■ **Exercise goal**
Exact reproduction required: the lines below from the line with "orthorhombic tridymite (silicon" to the line with "ThCr2Si2-type Co2LaSi2 &", both ends included, and no others.

■ **Dataset content**
| crystal | space group | case | method | remark | result | measured |
|---|---|---|---|---|---|---|
| RaAg2SnSe4 | I222 | neutral Ra monovacancy, 32-atom cell, from the pure elements | TM | doubtful: it includes the strain energy of another functional's geometry | E_form 5.93 eV | - |
| Nb4CoRu3Al2 | C2 | - | r2SCAN meta-GGA | - | V/N 15.8 A^3/atom | - |
| Ca2SnO4 | Pbam | Mn-for-Ca substitution, 1 in 8 | DFT (PBEsol) | - | total spin magnetic moment of the cell 5 Bohr magnetons; highest spin magnetic moment among all atomic sites 4.318 Bohr magnetons | - |
| Sc6Te2Se | C2/m | neutral Sc monovacancy (next to 2 Se), 27-atom cell | r2SCAN-L | - | density of states within about 0.4 eV of the Fermi energy 0.863 states/eV per atom | - |
| WAs2 | C2/m | Cr substituting for W, 1 in 12 | HSE12 | - | density of states within about 0.4 eV of the Fermi energy 0.241 states/eV per atom; spin polarization P close to the Fermi level -2.63 %; total spin magnetic moment of the cell 2.715 Bohr magnetons; highest spin magnetic moment among all atomic sites 3.115 Bohr magnetons | - |
| Fe13Ge3 | Pm-3m | Mn-for-Ge substitution, 1 in 6 | DFT-LDA | doubtful: it includes the strain energy of another functional's geometry | energy of substitution 1.04 eV | - |
| Co4CuGa5 | P4/mmm | (110) surface, 8.0 Å film | PET-OMat-S (machine-learned potential) | - | surface energy 1.24 J m⁻² | - |
| YAu8Al4 | C2/m | neutral C interstitial, 26-atom cell | r2SCAN+SOC | - | density of states within about 0.4 eV of the Fermi energy 0.294 states/eV per atom | - |
| tetragonal perovskite SrHfO3 | - | Ti-for-Sr substitution, 1 in 8 | DFT-LDA | - | calculated largest energy gap near the Fermi level 3.202 eV; calculated E_LUMO − E_HOMO 0.073 eV | undoped SrHfO3 (cubic perovskite, Pm-3m): band gap = 6.1 eV |
| Mg3PdCu | Cmcm | - | PET-OMat-S (machine-learned potential) | - | formation enthalpy -0.34 eV atom⁻¹ | - |
| SrIr2GaSn | P4/nmm | neutral C interstitial, 30-atom cell, from the pure elements | r2SCAN meta-GGA | - | E_form 2.03 eV | - |
| Hf3N4 | R-3m | (11-20) surface, 8.5 Å film | SevenNet-0 (machine-learned potential) | - | surface energy 1.87 J m⁻² | - |
| Ca2Hf3O8 | C2/m | (110) surface, 16.4 Å film | DFT-LDA | - | electron affinity χ 2.53 eV | - |
| MoPt5 | P-62m | (10-10) slab, 8.3 Å film | MEAM (force field) | - | surface energy 2.32 J m⁻² | - |
| TaPd2Au | Fmmm | - | r2SCAN meta-GGA | - | Debye temperature derived from elastic moduli 297.2 K | - |
| CoPd2 | C2/m | (100) slab, 9.7 Å film | DFT (PBEsol) | - | net magnetization 0.88 Bohr magnetons per atom | - |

Computed values

According to CCSD(T)//ωB97X-D3(BJ), the gas-phase dissociative electron attachment e⁻ + ZnH(OMe) → ZnH⁻ + OCH3 (remark: not checked against measurements) has a thermochemical threshold energy at 0 K of 3.03 eV.
According to B2GP-PLYP-D3(BJ)//ωB97X-D3(BJ), the gas-phase ion-pair formation e⁻ + Sn(NEtMe)4 → Sn(NEtMe)3⁻ + NEtMe⁺ (rearranged) + e⁻ (remark: not checked against measurements) has a thermochemical threshold energy at 0 K of 5.34 eV.
At the RPBE + transition-state theory with r2SCAN vibrations level, V_Si in yttrium monosilicide (Cmcm) (remark: the same calculation in r2SCAN missed its lab check on diffusion in compounds; a lower path may exist) shows a log10 of the defect's own diffusion coefficient in cm²/s at 300 °C (along a) of -34.0.
According to scalar-relativistic r2SCAN, an isolated neutral He–Ga atom pair (pair energy minus the sum of the isolated-atom energies, lowest state found) (remark: not checked against measurements) has an interaction energy (1.3 Å apart) of 3.885 eV, an interaction energy (1.4 Å apart) of 2.728 eV, an interaction energy (1.5 Å apart) of 1.950 eV, an interaction energy (1.6 Å apart) of 1.413 eV, an interaction energy (1.8 Å apart) of 0.759 eV and an interaction energy (2 Å apart) of 0.413 eV.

Computed values

Compound & Symmetry & Case & experiment & Method & V/N [Å³/atom] \\
\hline
Cu4NH & P-43m & +2.4% biaxial strain in the (001) plane & - & PBE+D3(BJ) & 11 \\
cubic caesium cadmium chloride & - & (001) biaxial strain, ε = +1.5% & unstrained CsCdCl3 (Pm-3m): volume 28.12 Å³/atom (diffraction) & SevenNet-l3i5+D3(BJ) (machine-learned potential) & 30 \\
NiPdPt2Si4 & No. 6 & - & - & PET-OMAD-S (machine-learned potential) & 14 \\
bct tin & No. 139 & - & volume 29.51 Å³/atom (diffraction) & rVV10 & 29 \\
C2Ge2PbSi3 & No. 156 & - & - & GFN1-xTB (tight binding) & 17 \\
IrW5 & No. 65 & pressurized to 7.5 GPa & - & CHGNet 0.3.0 (machine-learned potential) & 16 \\
ordered CdS0.375Te0.625 & No. 156 & -1% uniaxial strain parallel to [0001] & - & PET-OMat-S (machine-learned potential) & 32 \\
AgBiEu & No. 194 & (0001) biaxial strain, ε = +1% & unstrained AgBiEu (P63/mmc): volume 27.94 Å³/atom (diffraction) & DFT (PBEsol) & 27 \\
ordered In0.5Ga0.5P0.5As0.5 & No. 115 & (001) biaxial strain, ε = -0.75% & - & DFT (LDA) & 23 \\
CuGeO2 & No. 129 & - & - & rVV10 & 14 \\
ordered Cd0.5Zn0.5S0.5Se0.5 & No. 156 & - & - & PET-OMat-S (machine-learned potential) & 25 \\
ordered InGa0.5Al0.5O3 & No. 8 & (001) biaxial strain, ε = +2% & - & DFT (PBEsol) & 12 \\
ThSb2 & P4/nmm & - & volume 28.97 Å³/atom (diffraction) & MACE-MPA-0 (machine-learned potential) & 30 \\
Ta3Ti & No. 166 & - & - & EAM (force field) & 18 \\
Ti3MoCN3 & Amm2 & - & - & GFN1-xTB (tight binding) & 9 \\
orthorhombic tridymite (silicon dioxide) & No. 20 & -0.75% uniaxial strain parallel to [100] & unstrained SiO2 (C2221): volume 15.08 Å³/atom (diffraction) & DFT (PBEsol) & 15 \\
AuNi & No. 12 & (100) biaxial strain, ε = -3% & - & DFT (PBE) & 14 \\
AsCrO7P & No. 4 & - & - & PBE+U & 14 \\
tungsten digermanide & No. 180 & - & - & SevenNet-0 (machine-learned potential) & 15 \\
ThCr2Si2-type Co2LaSi2 & - & - & volume 16.27 Å³/atom (diffraction) & DFT (PBE) & 16 \\
O6SnSr2Zr & No. 87 & - & - & rigid-ion Morse (force field) & 14 \\
Al4As4In3P3 & No. 160 & pressurized to 4.5 GPa & - & PBE+D3(BJ) & 23 \\
GaInO6Zn3 & No. 160 & +1.2% uniaxial strain parallel to [1-100] & - & DFT (PBEsol) & 12 \\
InGaSb2 & P3m1 & -2% biaxial strain in the (10-10) plane & - & PET-MAD-S 1.6 (machine-learned potential) & 31 \\
TiTaRuPt & Pmmm & - & - & PET-OMat-S (machine-learned potential) & 16 \\
Ge3Si3N8 & Pm & -0.75% biaxial strain in the (001) plane & - & DFT (PBEsol) & 11 \\
Ni2Sc2Sn & No. 127 & -0.75% uniaxial strain parallel to [001] & unstrained Ni2Sc2Sn (P4/mbm): volume 17.00 Å³/atom (diffraction) & PET-OMAD-S (machine-learned potential) & 16 \\
Li3Ni2O6Sb & No. 15 & - & Li3Ni2O6Sb (C2/m): volume 9.40 Å³/atom (298 K, diffraction) & DFT (PBE) & 10 \\
trigonal Te & P3121 & - & volume 33.99 Å³/atom (diffraction) & PET-OMat-S+D3(BJ) (machine-learned potential) & 33 \\
HfWC2 & Fd-3m & - & - & DFT (PBE) & 11 \\
TiS & P63/mmc & -1.5% uniaxial strain along [11-20] & unstrained TiS (P63/mmc): volume 15.18 Å³/atom (diffraction) & LAK & 15 \\
CaO2Zn & No. 115 & - & - & MACE-MPA-0+D3(BJ) (machine-learned potential) & 13 \\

First-principles data

| compound | space group | system | method | remark | electron band mass [mₑ] |
|---|---|---|---|---|---|
| ZnCdSn2O6 | R32, no. 155 | - | PBEsol | - | 0.13 |
| RbBaBr3 | Pmmn, no. 59 | - | r2SCAN+rVV10 | - | 0.61 |
| germanium(II) selenide | R-3m, no. 166 | 2D form, 2 ML | TPSS | doubtful | 0.14 |
| Cu4Mg2SiGeSe4S4 | Amm2, no. 38 | - | r2SCAN | - | 0.24 |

Experiment gives undoped TaNO (P21/c) a band gap of 2.25 eV (powder, optical). DSH gives a Re_Ta center in baddeleyite-type TaNO (1 out of 8) a calculated largest eigenvalue gap in the neighborhood of the Fermi level of 2.150 eV, a calculated E_gap (HOMO-LUMO) of 2.150 eV, a total spin moment m_s of the cell of 2 μ_B and a maximum atom-resolved spin moment of 1.669 μ_B.

HSE predicts that the (100) surface of Rb2UO4 in I4/mmm (8.7 Å film) has a calculated VBM–CBM gap of 3.29 eV.

HSE gives GaIn2P2Sb in Cm a shortest interatomic distance of 2.368 Å.

r²SCAN predicts that a Co_Zn center in ordered chalcopyrite SnZnP2 (with 25% cobalt) has a total spin moment m_s of the cell of 3 μ_B and a maximum atom-resolved spin moment of 2.175 μ_B.

DFT-LDA gives the (110) surface of PdNiZnIn in F-43m (4.3 Å film) a near-Fermi-level density of states (DOS, window half-width ≈ 0.2 eV) of 0.520 states/eV per atom.

r²SCAN predicts that a Zn_Fe center (next to 4 B, 8 Co, 1 Fe and 2 Ni) in NiCo4Fe3B4 in Cmm2 (1 out of 9) has an a-axis lattice constant of 4.154 Å, a lattice parameter b of 7.215 Å, a lattice constant c of 7.063 Å, a mean distance between the dopant and its 15 nearest neighbours of 2.495 Å and a relative change in volume per atom of 0.399 %.

Experiment gives GeS2 (Fdd2) a = 11.66, b = 22.34, c = 6.86 Å (diffraction, on the paper's own axes). r²SCAN gives GeS2 in Fdd2 an a-axis lattice constant of 11.19 Å, a lattice parameter b of 22.71 Å and a lattice constant c of 7.919 Å.

rVV10 gives a two-dimensional crystal of NpO2F2 in R-3m (2L) (remark: doubtful: the gap is so narrow that the bands may be inverted) an average electron effective mass of 6.72 m_0.

r²SCAN predicts that the (010) face of Al5ZnSc6 in Cmmm (film 21.2 angstroms in thickness) has a near-Fermi-level density of states (DOS, window half-width ≈ 0.2 eV) of 0.467 states/eV per atom.

GGA-PBEsol gives SnInI3 in C2/m (remark: without LO-TO splitting) a highest phonon wavenumber at q = 0 (without LO–TO splitting) of 127 1/cm.

r2SCAN+rVV10 predicts that the (001) face of ordered W0.8Mo0.2Si2 in C2/m (film 14.8 angstroms in thickness) has a near-Fermi-level density of states (DOS, window half-width ≈ 0.2 eV) of 0.339 states/eV per atom.

BLYP gives a thin (11-20)-oriented layer of SrGeF (film thickness ~8 Å, plane indexed on the ordered lattice, Si replacing the outermost Ge atoms) a calculated VBM–CBM gap of 0.36 eV.

r²SCAN gives a H_i^× center in Pt6CrNb in P4/mmm (32-site supercell, all Δμ = 0 relative to the elemental phases) a defect formation energy of 0.50 eV.

r²SCAN gives a V_Li^× center in tavorite-type CoLiSO4F (32 atoms per supercell) a mean radial displacement of the defect's first coordination shell (positive outward) of 0.111 Å and a maximum change in position of a host atom of 0.170 Å.

r2SCAN+D3(BJ) gives ordered TaSe1.5S1.5 in Pm a formation energy per atom of -0.88 eV atom⁻¹.

PET-OMAD-S (machine-learned potential) predicts that the (100) face of Pd2Ge3 in Pnma (film 8.4 angstroms in thickness) has a specific surface energy of 1.46 J/m².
First-principles data

* SrCaFe2As2F2 [P4mm]: DFT-HSE06 electronic part of the relative permittivity (εel) 50.9, index of refraction 7.14, n_max − n_min 6.498, reflectivity below the band gap 0.569, optical polarizability 31.3 Å³ per formula unit
* Mg3VO4 [Cmmm]: PBEsol+U electronic part of the relative permittivity (εel) 3.84, ε0 − ε∞ 6.18, index of refraction 1.96, n_max − n_min 0.090, reflectivity below the band gap 0.105, optical polarizability 8.84 Å³ per formula unit
* CuNi3O4 [Cmmm]: DFT-HSE06 electronic part of the relative permittivity (εel) 5.39, index of refraction 2.32, n_max − n_min 0.186, reflectivity below the band gap 0.158, optical polarizability 10.5 Å³ per formula unit
* CuCd2GaSe4 [I-42m]: r²SCAN and r²SCAN+rVV10 electronic part of the relative permittivity (εel) 8.16, ε0 − ε∞ 3.06, index of refraction 2.86, n_max − n_min 0.024, reflectivity below the band gap 0.232, optical polarizability 33.4 Å³ per formula unit
* BSeF [R3m]: r²SCAN and r²SCAN+rVV10 electronic part of the relative permittivity (εel) 4.46, ε0 − ε∞ 1.24, index of refraction 2.11, n_max − n_min 0.720, reflectivity below the band gap 0.128, optical polarizability 6.08 Å³ per formula unit
* cobalt orthotellurate (Co3TeO6) [R3]: DFT-HSE06 electronic part of the relative permittivity (εel) 4.29, index of refraction 2.07, n_max − n_min 0.052, reflectivity below the band gap 0.122, optical polarizability 13.5 Å³ per formula unit
* Ag4Cu3F10 [I4/mmm]: PBEsol+U (remark: has imaginary modes) electronic part of the relative permittivity (εel) 3.51, index of refraction 1.87, n_max − n_min 0.079, reflectivity below the band gap 0.092, optical polarizability 23.9 Å³ per formula unit, ωLO,max 542 cm⁻¹
* aluminium monoxycarbide (Al2CO) [Pna2_1]: DFT-HSE06 electronic part of the relative permittivity (εel) 4.82, index of refraction 2.20, n_max − n_min 0.050, reflectivity below the band gap 0.140, optical polarizability 5.95 Å³ per formula unit; vs experiment: Al2CO (hexagonal, P63mc): refractive index 2.11 (at 589 nm, in the basal plane)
Simulation summary

[MACE-MPA-0 (machine-learned potential)] GaAlO3 in #8: enthalpy of formation = -2.6 eV per atom
[LDA] Nb3Hg in #223: enthalpy of formation = 0.0 eV per atom
[WC] M'-YTaO4 in P2/c (remark: doubtful: it includes the strain energy of another functional's geometry): enthalpy of formation = -3.3 eV per atom [measured: formation enthalpy = -2067 kJ/mol, or -3.571 eV/atom (M' monoclinic, powder, 298 K, oxide melt solution calorimetry with literature oxide enthalpies)]
[PBEsol] Fe2MnCoPd2Ni2 in #47, (1+1) SL: enthalpy of formation = 0.0 eV per atom
[SevenNet-0 (machine-learned potential)] NiPtFe2 in P4/mmm, 3 + 3 superlattice: enthalpy of formation = -0.1 eV per atom
[PBE+D3(BJ)] NbWS4 in #187: enthalpy of formation = -1.1 eV per atom
[LDA] ordered Sn0.25Ge0.75Se0.5S0.5 in #6, (2+2) SL (remark: doubtful: it includes the strain energy of another functional's geometry): enthalpy of formation = -0.3 eV per atom
[SCAN] PdAuBi8 in #21 (remark: doubtful: it includes the strain energy of another functional's geometry): enthalpy of formation = 0.0 eV per atom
With SevenNet-0 (machine-learned potential), we obtain for HfMo₂N₃ (P3̄m1, #164) (remark: doubtful: it relaxed to a cell whose proportions differ from the given one's by over 8%; without LO-TO splitting) a highest zone-center phonon frequency of 398 cm⁻¹. Calculations on Hf₃SnO₈ (P4̄3m, #215) with revPBE yield a theoretical smallest direct gap of 3.566 eV.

First-principles data

compound	space group	theory	remark	ratio of bulk to shear moduli (K/G)	P-wave velocity VP [km s⁻¹]	shear wave velocity [km s⁻¹]	Debye-averaged speed of sound [km s⁻¹]	θ_Debye [K]	minimum phonon thermal conductivity [W m-1 K-1]
Ge1 In1 Pt1	R-3m, no. 166	DFT (r2SCAN)	metallic, and in good metals electrons carry most of the heat	4.61	3.72	1.53	1.73	190	0.51
Mg4 Y1 Zn1	Pmma, no. 51	DFT (r2SCAN)	metallic, and in good metals electrons carry most of the heat	1.97	5.08	2.79	3.11	327	0.74
Cu1 Rh6 Zn5	Immm, no. 71	DFT (r2SCAN)	metallic, and in good metals electrons carry most of the heat	2.54	5.34	2.71	3.04	383	1.1
Pd4Au3Zn2	C2/m	DFT (r2SCAN)	metallic, and in good metals electrons carry most of the heat	5.03	3.85	1.53	1.73	207	0.62
Nb2Ni2Ru	P4/mbm	DFT (r2SCAN)	metallic, and in good metals electrons carry most of the heat	2.71	6.09	3.03	3.40	419	1.2
Hf2TiTaN	P4/mmm	DFT (r2SCAN)	metallic, and in good metals electrons carry most of the heat	1.78	5.08	2.88	3.20	375	0.93
SrLaIr	P21/m	DFT (r2SCAN)	metallic, and in good metals electrons carry most of the heat	3.10	2.81	1.33	1.50	140	0.30
Sr2CrPt3As4	P-4m2	DFT (r2SCAN)	metallic, and in good metals electrons carry most of the heat	2.56	4.08	2.07	2.32	254	0.62
Al1 Au2 Pd3	Cmmm, no. 65	DFT (r2SCAN)	metallic, and in good metals electrons carry most of the heat	4.07	4.10	1.76	1.99	238	0.68
Pd1 Pt2 Si2 Sr1	P-3m1, no. 164	DFT (r2SCAN)	metallic, and in good metals electrons carry most of the heat	2.59	4.27	2.15	2.41	271	0.68
C5 Ni3 Y4	C2/m, no. 12	DFT (r2SCAN)	metallic, and in good metals electrons carry most of the heat	2.07	5.89	3.19	3.56	433	1.1
RbAuTe	P63/mmc	r2SCAN+rVV10	-	1.91	2.88	1.60	1.78	166	0.33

Simulation summary

AcTlI, point defect V(I)⁰ in a sheet, 24-atom cell, chemical potentials of the pure elements by r²SCAN => defect formation energy 3.7 eV
CoPd2Al3 (101) surface (P4/mmm), 11.1 Å thin film by TM (remark: doubtful) => work function 4.3 eV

zinc-blende aluminium phosphide [F-43m], +3.6% strain applied along the [110] axis; LDA; calculated energy gap: 1.2 eV; vs measured: unstrained AlP (F-43m): band gap 2.45 eV (300 K)
Ge2ZrTiO6 [I4mm]; r²SCAN; electron band mass: 0.43 m_0
HfN2Y [P4/mmm]; PBEsol; theoretical density: 9.733 g/cm3; mean nearest-neighbour distance: 2.323 Å; lattice parameter a: 3.293 Å; c-axis length: 4.647 Å; average Y-site bond length (6 nearest neighbors): 2.327 Å
CsAu3Se2 [P-3m1], -2.25% biaxial strain in the (10-10) plane; RPBE; lowest optical phonon frequency at Γ (imaginary shown as negative): 23.39 cm-1
BiPb [R-3m]; TPSS (remark: doubtful: it includes the strain energy of another functional's geometry); relative energy vs. the C2/m polymorph: -100.5 meV per atom
S4Tl2ZnZr [C2/m]; MACE-MPA-0 (machine-learned potential); ΔEf: -0.9 eV/atom
Ga2LiNi [Fm-3m]; PBEsol; D(E) averaged from about 0.2 eV below to about 0.2 eV above EF: 0.242 states/eV per atom; ⟨vF⟩: 9.721 10⁵ m/s
AlInO3 [R3c], -1.6% biaxial strain parallel to (0001); PBEsol; εzz (z normal to the (0001) plane): 1.217 %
| Compound | Symmetry | Case | Theory | Remark | Result |
|---|---|---|---|---|---|
| tetragonal Ag2MgGeO4 | I-4, No. 82 | V_Ag defect, direct coordinates 0 0.5 0.25, Wyckoff symbol 2c | r2SCAN with HSE06 band edges | further charges may be stable | zero-phonon line for electron capture in charge state 0 0.95 eV; relaxation energy for electron capture in charge state 0 0.72 eV; mean phonon energy of the q → q − 1 electron-capture transition with q = 0 56 meV; lower limit on the Huang–Rhys factor for electron capture by a center of charge 0 12.9; classical barrier height Eb for radiationless electron capture at defect charge 0 0.02 eV |
| BaPtAl | P4/nmm | - | r2SCAN+rVV10 | - | Fermi-level DOS including spin-orbit effects 0.62 per eV per atom |
| Zn2Si2As3P | C2 | Si on Zn's site, in the growth that favours it most | r2SCAN with HSE06 band edges | - | formation energy (charge +2, Fermi level at VBM) -0.27 eV; formation energy (charge +1, Fermi level at VBM) 0.87 eV; formation energy (charge 0, Fermi level at VBM) 2.29 eV; formation energy (charge -1, Fermi level at VBM) 4.25 eV; formation energy (charge -2, Fermi level at VBM) 6.53 eV |
| orthorhombic BaPdIn2 | Cmcm, No. 63 | (0 0 1) slab, top layer In, then BaPd | r2SCAN | - | work function φ 3.79 eV |
| triclinic CdCON2H4Cl2 | P-1, No. 2 | Cl_i defect | HSE06 | - | (+1/-1) charge transition level above the VBM 2.00 eV; (+1/-1) charge transition level below the CBM 3.26 eV |
| Zn2P2S6 | C2/m | (110) surface, ending in S over Zn, S, S and P | r2SCAN+rVV10 | - | surface energy per unit area 0.35 J m-2 |
| orthorhombic Ba2LaAlSe5 | Cmc2_1, No. 36 | (0 1 0) slab, top layer Se, then Se, from the bulk band edges | r2SCAN+rVV10 | - | EA 4.41 eV |
| cubic Na8GeAs4 | Fd-3m, No. 227 | V_Ge defect, growth conditions giving the lowest defect formation energy | r2SCAN with HSE06 band edges | further charges may be stable | energy of defect formation with the Fermi level at the gap centre 0.99 eV |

■ **Response area**
orthorhombic tridymite (silicon dioxide) & No. 20 & -0.75% uniaxial strain parallel to [100] & unstrained SiO2 (C2221): volume 15.08 Å³/atom (diffraction) & DFT (PBEsol) & 15 \\
AuNi & No. 12 & (100) biaxial strain, ε = -3% & - & DFT (PBE) & 14 \\
AsCrO7P & No. 4 & - & - & PBE+U & 14 \\
tungsten digermanide & No. 180 & - & - & SevenNet-0 (machine-learned potential) & 15 \\
ThCr2Si2-type Co2LaSi2 & - & - & volume 16.27 Å³/atom (diffraction) & DFT (PBE) & 16 \\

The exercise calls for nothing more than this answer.